The first thing to note about the Fusion is its exterior styling: very conservative all the way around. Those built without the optional fog lights will have an ugly plastic filler on the lower front bumper cover which is a pet peeve of mine on all new cars today. On a positive note, the 2010-12 models have a more aggressive style grille and more horizontally oriented headlight housings which I think are a good improvement. Fusion also rides on nicely styled alloy wheels with 16″ tires for the SE model, and 17″ for higher levels.
When you open the door and slide into a Fusion, you’ll notice the front seats are quite comfortable, though with average support. The standard fabric has kind of a slick feel to it and looks like it can take a lot of wear. Sliding into one for the first time felt like I had been driving this car for a long time.
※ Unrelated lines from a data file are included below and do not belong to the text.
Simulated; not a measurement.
{"fragment": "Ru(CH2CHCCH2)", "formula": "RuC4H5", "face": "Ru(10-15)", "about": "Part of a network of reactions for the thermal atomic layer deposition of Ru on itself. The slab was cut from the crystal at rev-vdW-DF2's lattice (a = 2.711, c = 4.276 Å), and is 7.2 Å thick, with its lowest 50% of atoms held. It has narrow (0001) terraces, between steps of both close-packed sorts. In rev-vdW-DF2's tests of this slab with Cl, CO and an adatom, a finer k-mesh than the energies' moved an energy of adsorption by up to 0.01 eV (0.6%), a wider cell (where the site was the same) by 0.01 eV (0.6%), and more held layers by 0.13 eV (7.0%), where the percentages are of those energies' mean size.", "method": "Plane-wave PAW DFT. rev-vdW-DF2 made the structures and vibrations, from starts that learned potentials proposed, and r²SCAN+rVV10, optB88-vdW and RPBE are single points on those structures. optB88-vdW is close kin to rev-vdW-DF2, so their agreement shows little, and RPBE has no dispersion, so it binds large fragments too weakly. A star marks what is adsorbed. Each fragment is alone in its cell on a clean face, where a film that grows is crowded and rough. Energies are electronic, with no zero-point energy unless they say so. The slab is Ru80, with its lowest 40 atoms held, in a cell of 1.35 nm² by 25 Å, with a dipole correction. Its k-mesh is 2×2 shifted for structures and 3×3 for energies, which are extrapolated from a Gaussian smearing of 0.2 eV. Each energy had a search for lower electronic states. rev-vdW-DF2's also tested for a magnet, and the other methods have spin only where it found one. Free molecules and solids were relaxed in rev-vdW-DF2 too, in cells and meshes of their own, and each method has one cutoff for them and the slab. Atoms count as bonded within 1.22 times the sum of their covalent radii plus 0.1 Å, and hollows of different stacking aren't told apart.", "search": "The learned potential PET-MAD relaxed 112 starts, which were made by docking it at random sites. It then tried 96 changes to the lowest. Another learned potential relaxed 144 more starts. DFT relaxed 5 of the proposed structures.", "known_errors": ["Against 9 binding energies of H, O and small molecules on Ru, Rh and Ir, derived from measurements, the mean absolute error was 0.33 eV (29% of the mean size) in rev-vdW-DF2, 0.49 (43%) in r²SCAN+rVV10, 0.33 (29%) in optB88-vdW and 0.29 (25%) in RPBE. In rev-vdW-DF2, all of them were too strong. RPBE's error is mostly that of NH₃ and two alkanes, which it binds too weakly or not at all. In rev-vdW-DF2, 7 differences between them of over 0.2 eV (0.61 on average) were 25% off, and 100% had the right sign. So rev-vdW-DF2 missed our pass mark (0.2 eV and 25%, with differences under 50% off and 85% right in sign). Trends between faces are barely tested. No measured case had a halogen, a precursor or a large ligand, or was on Mo or a compound.", "In all 26 whole reactions that were checked against tabulated enthalpies (of metal halides, carbonyls and RuO₄), all four methods put the way from the gaseous precursor to the film too far uphill, by a mean 1.6 to 1.9 eV a molecule (47% to 57% of the mean size). Their spread doesn't show this error, and how it's shared among the steps is unknown.", "A random 75 early fragments were searched again, about three times as hard and from another seed. In rev-vdW-DF2 that found a state over 0.1 eV lower (3% of a mean formation energy) in 6 of them, by at most 0.8 eV. The larger ones among them had had about 50 to 65 starts on PET-MAD, where later ones have 112."], "first_starts_that_became_something_else_on_PET-MAD": {"Ru(CH2CH)(CH2C)*": 2, "RuH(CH2CCHCH)*": 1, "Ru* + CH2CHCCH2*": 1, "RuH(CH2CCCH2)*": 1}, "formation_energy_eV": {"reaction": "Ru(solid) + 4 CH4(g) → Ru(CH2CHCCH2)* + 5.5 H2(g)", "rev-vdW-DF2": 2.95, "r²SCAN+rVV10": 3.17, "optB88-vdW": 3.0, "RPBE": 4.38, "range": "1.43 eV, 42% of their mean size (0.22 eV without RPBE)", "signs": "agree"}, "in_rev-vdW-DF2": {"bonded": "Ru to 5 Ru; C to 1 Ru (×2); C to 3 Ru", "bonds_to_the_slab_Å": {"Ru1–Ru(s)": [2.49, 2.49, 2.54, 2.55, 2.73], "C2–Ru(s)": [2.12], "C5–Ru(s)": [2.06, 2.36, 2.47], "C6–Ru(s)": [2.37]}, "own_bonds_Å": {"C2–C5": 1.45, "Ru1–C6": 2.52, "C5–C6": 1.45, "Ru1–C8": 2.08, "C6–C8": 1.46}, "bader_charge_e": -0.45, "bader_charges_e": {"Ru1": 0.15, "C2": -0.18, "C5": -0.27, "C6": -0.13, "C8": -0.2}, "work_function_eV": {"clean": 4.87, "with_it": 4.6}, "d_band_centre_of_the_bonded_atoms_when_clean_eV": -1.42, "largest_move_of_a_slab_atom_Å": 0.16, "wavenumbers_cm-1": "79 147 155 174 181 187 289 310 386 478 500 569 580 611 827 851 873 893 1003 1032 1112 1248 1318 1380 1396 2944 2952 2963 3014 3042", "poses_and_their_eV_above_it_on_the_structures_mesh": [["Ru to 5 Ru; C to 1 Ru (×2); C to 3 Ru", 0.0], ["Ru to 5 Ru; C to 2 Ru; C to 1 Ru (×2)", 0.23], ["Ru to 5 Ru; C to 2 Ru (×2); H to 1 Ru", 0.32], ["Ru to 5 Ru; C to 2 Ru; C to 1 Ru", 0.38]], "structure_Å": "Ru1 0.00 0.00 0.60; C2 -4.26 0.32 2.03; H3 -3.76 1.04 2.68; H4 -5.28 0.06 2.38; C5 -3.50 -0.76 1.44; C6 -2.08 -0.96 1.65; H7 -1.78 -2.02 1.64; C8 -1.15 -0.07 2.33; H9 -1.51 0.92 2.63; H10 -0.48 -0.54 3.07; Ru(s) -0.38 1.33 -1.46; Ru(s) -0.07 -1.48 -1.47; Ru(s) -2.42 -0.35 -0.61; Ru(s) 1.85 1.51 -0.13; Ru(s) 2.13 -1.18 -0.12; Ru(s) -4.76 0.83 0.03; Ru(s) -4.43 -1.91 0.01"}, "run_times": ["a search for a fragment's poses with the learned potential PET-MAD (90 atoms): 1,396 s on 16 vCPUs (Intel Xeon).", "relaxations with a learned potential, and not DFT (90 atoms): 40 s on one shared H100.", "rev-vdW-DF2 relaxation of a slab, 6 runs (80 to 90 atoms): 45 to 885 s each on 16 vCPUs (AMD EPYC, Intel Xeon).", "rev-vdW-DF2 single point on a slab, with a search for lower electronic states, 3 runs (80 to 90 atoms): 31 to 1,509 s each on 16 vCPUs (AMD EPYC, Intel Xeon).", "r²SCAN+rVV10 single point on a slab, with a search for lower electronic states, 2 runs (80 to 90 atoms): 170 to 499 s each on 16 vCPUs (AMD EPYC, Intel Xeon).", "optB88-vdW single point on a slab, with a search for lower electronic states, 2 runs (80 to 90 atoms): 45 to 95 s each on 16 vCPUs (AMD EPYC, Intel Xeon).", "RPBE single point on a slab, with a search for lower electronic states, 2 runs (80 to 90 atoms): 39 to 61 s each on 16 vCPUs (AMD EPYC).", "rev-vdW-DF2 force constants of an adsorbate by finite differences in the DFT code, 2 runs (90 atoms): 761 to 2,704 s each on 16 vCPUs (AMD EPYC, Intel Xeon)."]}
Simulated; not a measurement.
{"formula": "C10H6Br2O2", "space_group": "P2_1/c", "property": "electric field gradients and quadrupole couplings", "method": {"name": "r²SCAN+rVV10", "program": "dft", "known_error": "In our tests on 74 crystals, 83 quadrupole couplings of various elements lay typically 10% from the measured ones, and within 25% four times in five, though small ones can be far off."}, "notes": ["The gradients are for atoms at rest. Vzz is the tensor's principal value of largest size. A coupling is the size of eQVzz/h, for the isotope's tabulated quadrupole moment Q (Stone, IAEA, INDC(NDS)-0833, 2021). A site's number counts its element's sites in the structure's order.", "Our tests had no ²H. Where water or a CH₃, NH₃ or NH₄ group turns, a measured coupling is an average, and can be far smaller.", "The remaining notes are on the crystal's structure and ground state.", "In a crystal of molecules, the gap in r²SCAN+rVV10 was typically 35 to 45% narrower than by G₀W₀ in our tests."], "structure": {"cell": {"a": 8.094, "b": 10.114, "c": 11.793, "beta": 96.96}, "sites": [["C", "4e", -0.0047, 0.2165, 0.4664], ["C", "4e", 0.0238, 0.0263, 0.2109], ["C", "4e", 0.0388, 0.1565, 0.9187], ["C", "4e", 0.071, 0.5901, 0.6632], ["C", "4e", 0.1238, 0.1598, 0.5474], ["C", "4e", 0.1341, 0.5795, 0.3235], ["C", "4e", 0.1945, 0.1, 0.9528], ["C", "4e", 0.2436, 0.5178, 0.406], ["C", "4e", 0.2702, 0.2231, 0.5754], ["C", "4e", 0.4066, 0.1648, 0.6546], ["H", "4e", 0.109, 0.0766, 0.2747], ["H", "4e", 0.1055, 0.0628, 0.5827], ["H", "4e", 0.193, 0.6331, 0.6869], ["H", "4e", 0.1717, 0.6699, 0.2848], ["H", "4e", 0.3651, 0.559, 0.4345], ["H", "4e", 0.371, 0.0687, 0.6847], ["O", "4e", 0.1391, 0.6608, 0.0633], ["O", "4e", 0.3072, 0.1585, 0.0332], ["Br", "4e", 0.3951, 0.6406, 0.9223], ["Br", "4e", 0.4596, 0.2252, 0.2911]], "relaxed_in": "r²SCAN+rVV10", "starting_structure": "a measured one from the Crystallography Open Database"}, "values": {"sites": {"C1": {"Vzz_1e21_V_per_m2": 4.1, "asymmetry": 0.24}, "C2": {"Vzz_1e21_V_per_m2": 2.88, "asymmetry": 0.1}, "C3": {"Vzz_1e21_V_per_m2": 2.02, "asymmetry": 0.29}, "C4": {"Vzz_1e21_V_per_m2": 3.34, "asymmetry": 0.21}, "C5": {"Vzz_1e21_V_per_m2": 2.17, "asymmetry": 0.25}, "C6": {"Vzz_1e21_V_per_m2": 3.61, "asymmetry": 0.09}, "C7": {"Vzz_1e21_V_per_m2": -3.99, "asymmetry": 0.45}, "C8": {"Vzz_1e21_V_per_m2": 2.41, "asymmetry": 0.34}, "C9": {"Vzz_1e21_V_per_m2": -3.4, "asymmetry": 0.2}, "C10": {"Vzz_1e21_V_per_m2": -3.65, "asymmetry": 0.77}, "H1": {"Vzz_1e21_V_per_m2": 2.87, "asymmetry": 0.06, "isotope": "2H", "quadrupole_coupling_size_MHz": 0.198, "highest_NQR_line_MHz": 0.152}, "H2": {"Vzz_1e21_V_per_m2": 2.77, "asymmetry": 0.1, "isotope": "2H", "quadrupole_coupling_size_MHz": 0.191, "highest_NQR_line_MHz": 0.148}, "H3": {"Vzz_1e21_V_per_m2": 2.84, "asymmetry": 0.03, "isotope": "2H", "quadrupole_coupling_size_MHz": 0.196, "highest_NQR_line_MHz": 0.149}, "H4": {"Vzz_1e21_V_per_m2": 2.87, "asymmetry": 0.06, "isotope": "2H", "quadrupole_coupling_size_MHz": 0.198, "highest_NQR_line_MHz": 0.152}, "H5": {"Vzz_1e21_V_per_m2": 2.85, "asymmetry": 0.07, "isotope": "2H", "quadrupole_coupling_size_MHz": 0.197, "highest_NQR_line_MHz": 0.151}, "H6": {"Vzz_1e21_V_per_m2": 2.69, "asymmetry": 0.01, "isotope": "2H", "quadrupole_coupling_size_MHz": 0.186, "highest_NQR_line_MHz": 0.14}, "O1": {"Vzz_1e21_V_per_m2": -16.6, "asymmetry": 0.03, "isotope": "17O", "quadrupole_coupling_size_MHz": 10.3, "highest_NQR_line_MHz": 3.09}, "O2": {"Vzz_1e21_V_per_m2": 15.4, "asymmetry": 0.26, "isotope": "17O", "quadrupole_coupling_size_MHz": 9.53, "highest_NQR_line_MHz": 2.82}, "Br1": {"Vzz_1e21_V_per_m2": 82.7, "asymmetry": 0.06, "Vzz_axis": "towards a neighbouring C", "isotope": "79Br", "quadrupole_coupling_size_MHz": 617, "highest_NQR_line_MHz": 309}, "Br2": {"Vzz_1e21_V_per_m2": 80.3, "asymmetry": 0.03, "Vzz_axis": "towards a neighbouring C", "isotope": "79Br", "quadrupole_coupling_size_MHz": 599, "highest_NQR_line_MHz": 300}}}, "ground_state": {"method": "r²SCAN+rVV10", "program": "dft", "energy_above_hull_meV_per_atom": 286, "magnetic_order": "none"}, "notes_on_the_results": {"notes": ["By Löwdin's projections, Br1's p orbital along the axis of Vzz holds 1.14 electrons, and the two across it 1.94 each on average; Br2's p orbital along the axis of Vzz holds 1.17 electrons, and the two across it 1.95 each on average. These counts move charge from anions to cations, so they compare only between sites with like neighbours, and to about 0.03 electron. In our tests such counts followed large changes of a gradient, but not always those of about 10%.", "The remaining notes are on the crystal's structure and ground state.", "Its volume ends 6% smaller than in the measured structure from which it began. The calculation leaves out thermal and zero-point expansion."]}, "run_times": {"this_property": ["r²SCAN+rVV10 single point with electric field gradients (80 atoms, 40 k-points): 18 s on 16 vCPUs (AMD EPYC).", "r²SCAN+rVV10 single point (80 atoms, 40 k-points): 37 s on 16 vCPUs (AMD EPYC).", "Together these used 15 vCPU-minutes."]}}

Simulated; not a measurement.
{"formula": "Ba2Cu2CrF12", "space_group": "P-1", "property": "relaxed structure and formation energy", "method": {"name": "r²SCAN", "program": "dft", "known_error": "On oxides and halides in our tests, it missed measured formation enthalpies by 0.07 eV per atom and volumes by 1% on average. Its competing phases and elements may have used any of our builds. Put on one zero, their energies agreed within 0.13 meV per atom in nine of ten, but about one magnetic run in fifty ended in another state."}, "notes": ["A learned potential took the relaxation's first steps, and DFT finished it. No distortion of lower symmetry was looked for, except any that an order of spins or orbitals brings, so the crystal may be unstable against one.", "The hull is built from a list of measured and predicted phases of these elements, in the same method. Most of those were relaxed by a learned potential and then loosely by DFT, which in a few left the potential's cell as it was.", "In our tests the cohesive energies of 22 transition metals missed by 0.4 eV per atom on average, and a compound carries its elements' errors in proportion.", "The states at the Fermi level are averaged over about 0.1 eV.", "A label such as F1 counts that element's sites, in the structure's order.", "The formation energy is relative to bcc Ba, fcc Cu, antiferromagnetic bcc Cr and F₂ molecules.", "Our list of phases has no other structure of this formula, so none was compared.", "Without a U, r²SCAN can turn an insulating oxide or halide with moments into a metal.", "r²SCAN can give a metal moments that are too large, or that the real one lacks, and can choose the wrong order."], "caution": "Some of these results are doubtful; see the notes after them.", "structure": {"cell": {"a": 5.255, "b": 6.916, "c": 7.333, "alpha": 64.81, "beta": 70.33, "gamma": 73.22}, "sites": [["Ba", "2i", 0.2088, 0.2945, 0.2718], ["Cu", "2i", 0.4492, 0.7218, 0.3306], ["Cr", "1a", 0, 0, 0], ["F", "2i", 0.0377, 0.7227, 0.0053], ["F", "2i", 0.0975, 0.8915, 0.2571], ["F", "2i", 0.245, 0.4625, 0.5477], ["F", "2i", 0.3292, 0.847, 0.5332], ["F", "2i", 0.3665, 0.0105, 0.8561], ["F", "2i", 0.4672, 0.407, 0.8629]], "relaxed_in": "r²SCAN", "before_relaxation": {"source": "a guess, made by putting other elements into another crystal's structure, and relaxing or resizing it with learned potentials", "space_group": "P-1", "cell": {"a": 5.268, "b": 6.85, "c": 7.344, "alpha": 64.68, "beta": 70.49, "gamma": 73.56}, "sites": [["Ba", "2i", 0.2072, 0.2954, 0.2675], ["Cu", "2i", 0.4492, 0.7203, 0.3341], ["Cr", "1a", 0, 0, 0], ["F", "2i", 0.0401, 0.715, 0.0101], ["F", "2i", 0.0997, 0.8964, 0.2552], ["F", "2i", 0.2433, 0.465, 0.5422], ["F", "2i", 0.328, 0.8451, 0.537], ["F", "2i", 0.3693, 0.0135, 0.8527], ["F", "2i", 0.4656, 0.4076, 0.8606]]}}, "values": {"formation_energy_eV_per_atom": -3.011, "energy_above_hull_meV_per_atom": 0, "cohesive_energy_eV_per_atom": 4.53, "band_gap_eV": 0.0, "states_at_fermi_level_per_eV_per_atom": 0.25, "unenhanced_sommerfeld_coefficient_mJ_per_K2_per_mol_of_atoms": 0.59, "density_g_per_cm3": 5.06, "volume_Å3_per_atom": 13.16, "magnetic_order": "ferrimagnetic", "kind_of_order_is_decided_in_this_method": false, "net_moment_μB_per_formula_unit": 0.0, "dimensions_of_bonding": 3, "is_polar": false, "nearest_neighbours_Å": {"Cu–F": 1.85, "Cr–F": 1.86, "Ba–F": 2.7}, "neighbours": {"Ba": "12 F at 2.70 to 3.14 Å [BaF₁₂ anticuboctahedron]", "Cu": "6 F at 1.85 to 2.11 Å [CuF₆ octahedron, uneven bonds, angles 82 to 98°]", "Cr": "6 F (4 at 1.86 and 2 at 1.90 Å) [CrF₆ octahedron]", "F1": "1 Cr at 1.86 Å and 2 Ba at 2.81 and 2.85 Å", "F2": "1 Cr at 1.90 Å, 1 Cu at 1.99 Å (Cr–F–Cu 130°) and 2 Ba at 3.06 and 3.14 Å", "F3": "2 Cu at 1.95 and 2.11 Å (98° apart) and 2 Ba at 2.78 and 2.80 Å", "F4": "1 Cu at 1.87 Å and 3 Ba (1 at 2.88, 1 at 2.94 and 1 at 2.95 Å)", "F5": "1 Cr at 1.86 Å, 1 Cu at 2.06 Å (Cr–F–Cu 129°) and 1 Ba at 2.80 Å", "F6": "1 Cu at 1.85 Å and 2 Ba at 2.70 and 2.71 Å"}, "shortest_distances_of_other_pairs_Å": {"Cu–Cu": 3.05, "Cu–Cr": 3.52, "Ba–Cu": 3.67, "Ba–Cr": 3.94}, "lowest_mixture_of_other_formulas": [{"formula": "Ba2Cu5F14", "space_group": "C2/c", "share_of_atoms": 0.309, "formation_energy_eV_per_atom": -2.527, "structure_is_from": "the Materials Project"}, {"formula": "Ba2Cu3F12", "space_group": "P-1", "share_of_atoms": 0.25, "formation_energy_eV_per_atom": -2.672, "structure_is_by_analogy": true}, {"formula": "BaCrF6", "space_group": "R-3m", "share_of_atoms": 0.235, "formation_energy_eV_per_atom": -3.401, "structure_is_from": "the Materials Project"}, {"formula": "BaCrF5", "space_group": "P2_12_12_1", "share_of_atoms": 0.206, "formation_energy_eV_per_atom": -3.645, "structure_is_from": "the Materials Project"}], "energy_above_that_mixture_meV_per_atom": -12}, "notes_on_the_results": {"notes": ["Another order lies about as low in the rougher runs, and the net moment is small, so the kind of order isn't decided.", "In r²SCAN+U the crystal comes out antiferromagnetic instead.", "Through its 12 F, Ba shares faces with 1 Ba and 2 Cu, edges with 4 Ba, 2 Cu and 1 Cr, and corners with 2 Ba, 2 Cu and 3 Cr. Through its 6 F, Cu shares faces with 2 Ba, edges with 2 Ba and 1 Cu, and corners with 2 Ba and 2 Cr. Through its 6 F, Cr shares edges with 2 Ba, and corners with 6 Ba and 4 Cu.", "The relaxed crystal is itself among the listed phases, one built by analogy with a form of Ba₂Cu₂VF₁₂.", "Its Fermi level lies about 0.2 eV below a gap of about 0.8 eV, with 1 hole between them for every 17 atoms."]}, "run_times": {"relaxation_and_ground_state": ["The learned potential PET-OMat, first guess at the structure, which DFT may not use (17 atoms): 11 s on 4 vCPUs (AMD EPYC).", "r²SCAN single point, 26 runs: from 10 s (17 atoms, 160 k-points, spin-polarised, light settings) to 93 s (17 atoms, 490 k-points, spin-polarised) on 16 vCPUs, summing to 20 min.", "r²SCAN relaxation, 3 runs (spin-polarised): from 33 s (17 atoms, 175 k-points, 9 steps) to 4.8 min (34 atoms, 105 k-points, 9 steps) on 16 vCPUs, summing to 7.2 min.", "r²SCAN single point with band energies, 2 runs (17 atoms, 420 k-points, spin-polarised): 70 s (bands at 583 k-points) and 96 s (bands at 64 k-points) on 16 vCPUs.", "Together these used 8.0 vCPU-hours."]}}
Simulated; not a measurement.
{"formula": "CsLiPuO3", "space_group": "P2_1/m", "property": "relaxed structure and formation energy", "method": {"name": "r²SCAN", "program": "dft", "known_error": "On compounds of Pa to Cm in our tests, with or without rVV10, it missed over 50 measured formation enthalpies by 0.07 to 0.08 eV per atom and 147 volumes by 2.2% on average."}, "notes": ["A learned potential took the relaxation's first steps, and DFT finished it. No distortion of lower symmetry was looked for, except any that an order of spins or orbitals brings, so the crystal may be unstable against one.", "The values with spin–orbit coupling rest on a further run, with no atom moved and the spins started along c. All the others leave it out. With Pa to Cm we haven't tested the coupling's effect on the formation energy against measurement, and it can differ much between functionals and between programs.", "The hull is built from a list of measured and predicted phases of these elements, in the same method. Most of those were relaxed by a learned potential and then loosely by DFT, which in a few left the potential's cell as it was.", "In our tests the cohesive energies of Th to Cm missed by up to 1 eV per atom.", "The density takes Pu's mass number as 244.", "A label such as O1 counts that element's sites, in the structure's order.", "The formation energy is relative to bcc Cs, bcc Li, distorted δ-Pu (not its usual form, antiferromagnetic in r²SCAN, unlike the real metal) and O₂ molecules.", "Our list of phases has no other structure of this formula, so none was compared.", "A partly filled 5f shell has several states in r²SCAN, and a calculation can end in one that is up to 0.1 eV per atom above the lowest, with another gap and another ranking of the magnetic orders.", "The moments on plutonium are the spins alone, without the orbital moment, which opposes the spin and is usually as large or larger. The real moments on plutonium, and their order, may be quite different, or they may vanish.", "Plutonium has no stable isotope, so this crystal is radioactive.", "r²SCAN can choose the wrong magnetic order, or give one to a crystal that really has none."], "caution": "Some of these results are doubtful; see the notes after them.", "structure": {"cell": {"a": 7.953, "b": 3.598, "c": 8.071, "beta": 110.7}, "sites": [["Cs", "2e", 0.2182, 0.25, 0.2638], ["Li", "2e", 0.0711, 0.25, 0.5954], ["Pu", "2e", 0.6814, 0.25, 0.1553], ["O", "2e", 0.153, 0.25, 0.8537], ["O", "2e", 0.5137, 0.25, 0.8622], ["O", "2e", 0.8303, 0.25, 0.4309]], "relaxed_in": "r²SCAN", "before_relaxation": {"source": "a calculated one from the Alexandria database", "space_group": "P2_1/m", "cell": {"a": 8.057, "b": 3.583, "c": 8.133, "beta": 111.13}, "sites": [["Cs", "2e", 0.2198, 0.25, 0.2643], ["Li", "2e", 0.0723, 0.25, 0.5959], ["Pu", "2e", 0.6791, 0.25, 0.1532], ["O", "2e", 0.1564, 0.25, 0.8566], ["O", "2e", 0.5127, 0.25, 0.8623], ["O", "2e", 0.8273, 0.25, 0.4298]]}}, "values": {"formation_energy_eV_per_atom": -2.625, "energy_above_hull_meV_per_atom": 0, "cohesive_energy_eV_per_atom": 4.96, "band_gap_eV": 0.83, "gap_is_direct": false, "least_direct_gap_eV": 0.99, "density_g_per_cm3": 6.64, "volume_Å3_per_atom": 18.0, "magnetic_order": "ferromagnetic", "kind_of_order_is_decided_in_this_method": false, "net_moment_μB_per_formula_unit": 4.0, "formation_energy_with_spin_orbit_eV_per_atom": -2.642, "band_gap_with_spin_orbit_eV": 0.8, "dimensions_of_bonding": 3, "is_polar": false, "nearest_neighbours_Å": {"Li–O": 1.91, "Pu–O": 2.12, "Cs–O": 3.16}, "neighbours": {"Cs": "7 O at 3.16 to 3.30 Å and 1 Li at 3.28 Å [1 more O at 3.78 Å]", "Li": "4 O (1 at 1.91, 1 at 1.95 and 2 at 2.00 Å) [LiO₄, with angles of 97, 105 and 128°]", "Pu": "6 O at 2.12 to 2.35 Å [PuO₆ octahedron, uneven bonds, angles 77 to 106°]", "O1": "1 Li at 1.95 Å, 2 Pu at 2.25 Å and 3 Cs (1 at 3.16 and 2 at 3.30 Å)", "O2": "3 Pu (1 at 2.27 and 2 at 2.35 Å) and 2 Cs at 3.22 Å", "O3": "3 Li (1 at 1.91 and 2 at 2.00 Å), 1 Pu at 2.12 Å and 2 Cs at 3.18 Å"}, "shortest_distances_of_other_pairs_Å": {"Li–Li": 2.38, "Li–Pu": 2.89, "Pu–Pu": 3.57, "Cs–Cs": 3.6}, "lowest_mixture_of_other_formulas": [{"formula": "Cs2Li2PuO4", "space_group": "C2/m", "share_of_atoms": 0.75, "formation_energy_eV_per_atom": -2.306, "structure_is_from": "Alexandria"}, {"formula": "PuO2", "space_group": "Fm-3m", "share_of_atoms": 0.25, "formation_energy_eV_per_atom": -3.581, "structure_is_from": "the Materials Project"}], "energy_above_that_mixture_meV_per_atom": 0}, "notes_on_the_results": {"notes": ["Through its 4 O, Li shares edges with 2 Li and 2 Pu, and corners with 2 Li (Li–O–Li 128°) and 1 Pu. Through its 6 O, Pu shares edges with 2 Li and 4 Pu, and a corner with 1 Li. That count leaves out Cs.", "The relaxed crystal is itself among the listed phases, one from Alexandria.", "The magnetic order is undecided, since the lowest states are too close to rank with confidence.", "The band gap is indirect, from the zone-boundary point k = (0.5, 0, 0) to a point near k = (0.49, 0.25, −0.49). Both edges of the gap belong to the majority spin. The least direct gap within one spin lies at Γ. r²SCAN puts the filled 5f levels of plutonium too high and the empty ones too low, so the real gap may be much wider than r²SCAN's, as it was by 1.5 to 2 eV in our tests of three dioxides. Here k is in the reciprocal axes of the conventional cell."]}, "run_times": {"relaxation_and_ground_state": ["The learned potential PET-OMat, first guess at the structure, which DFT may not use (12 atoms): 7 s on 4 vCPUs (AMD EPYC).", "r²SCAN single point, 5 runs (12 atoms, spin-polarised): from 38 s (40 k-points) to 62 s (96 k-points, light settings) on 4 vCPUs (Intel Xeon), summing to 4.0 min.", "r²SCAN single point, 13 runs (spin-polarised): from 9 s (24 atoms, 48 k-points, light settings) to 5.4 min (48 atoms, 60 k-points) on 16 vCPUs, summing to 11 min.", "r²SCAN relaxation, 2 runs (spin-polarised): 72 s (12 atoms, 96 k-points, 8 steps) and 27 min (48 atoms, 60 k-points, 6 steps) on 16 vCPUs (Intel Xeon).", "r²SCAN single point with band energies, 3 runs (12 atoms, spin-polarised): from 20 s (60 k-points, bands at 22 k-points) to 60 s (240 k-points, bands at 51 k-points) on 16 vCPUs (Intel Xeon), summing to 2.1 min.", "r²SCAN+SOC single point with band energies (12 atoms, 60 k-points, bands at 22 k-points): 90 s on 16 vCPUs (Intel Xeon).", "Together these used 12 vCPU-hours."]}}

On the inside there’s nothing really fancy about the instrument panel; it is covered in a grainy textured plastic that is not hard and the door armrests are a softer, cheap looking plastic. There is a storage compartment above the center top of the dash, and a small slide-out tray on the left side of the dash above the headlight switch (it does come with automatic headlights). The steering wheel has radio, cruise control, and information center buttons. There’s a rectangular LCD screen in the center stack that displays climate control and radio settings, or just a clock when the radio is off. The climate control buttons are down below, at the bottom of the stack. This is one thing I don’t like about this design: the button to turn on the A/C is all the way down at the bottom. The center stack on the Fusion is truly vertical, not swept back like many newer designed cars. To turn on the A/C you’ll have to reach your finger all the way down in front of the shifter to the bottom of the stack where it meets the console. The console, with the power port, shifter, parking brake, cup holders, and armrest is comfortable for a long drive.
Overall, it is a comfortable interior with plenty of rear seat room for the family, but what it lacks is a modern style. Ford addressed this in the 2013 Fusion redesign. The Fusion’s cabin measures slightly larger than the Malibu: 100.7 cu. ft versus 97.7 cu. ft. Most of that extra size is in slightly more rear headroom and more front & rear shoulder room based on official measurements. Fusion also wins with more cargo space in the trunk: 16.5 cu. ft. compared to Malibu’s 15.1 cu. ft.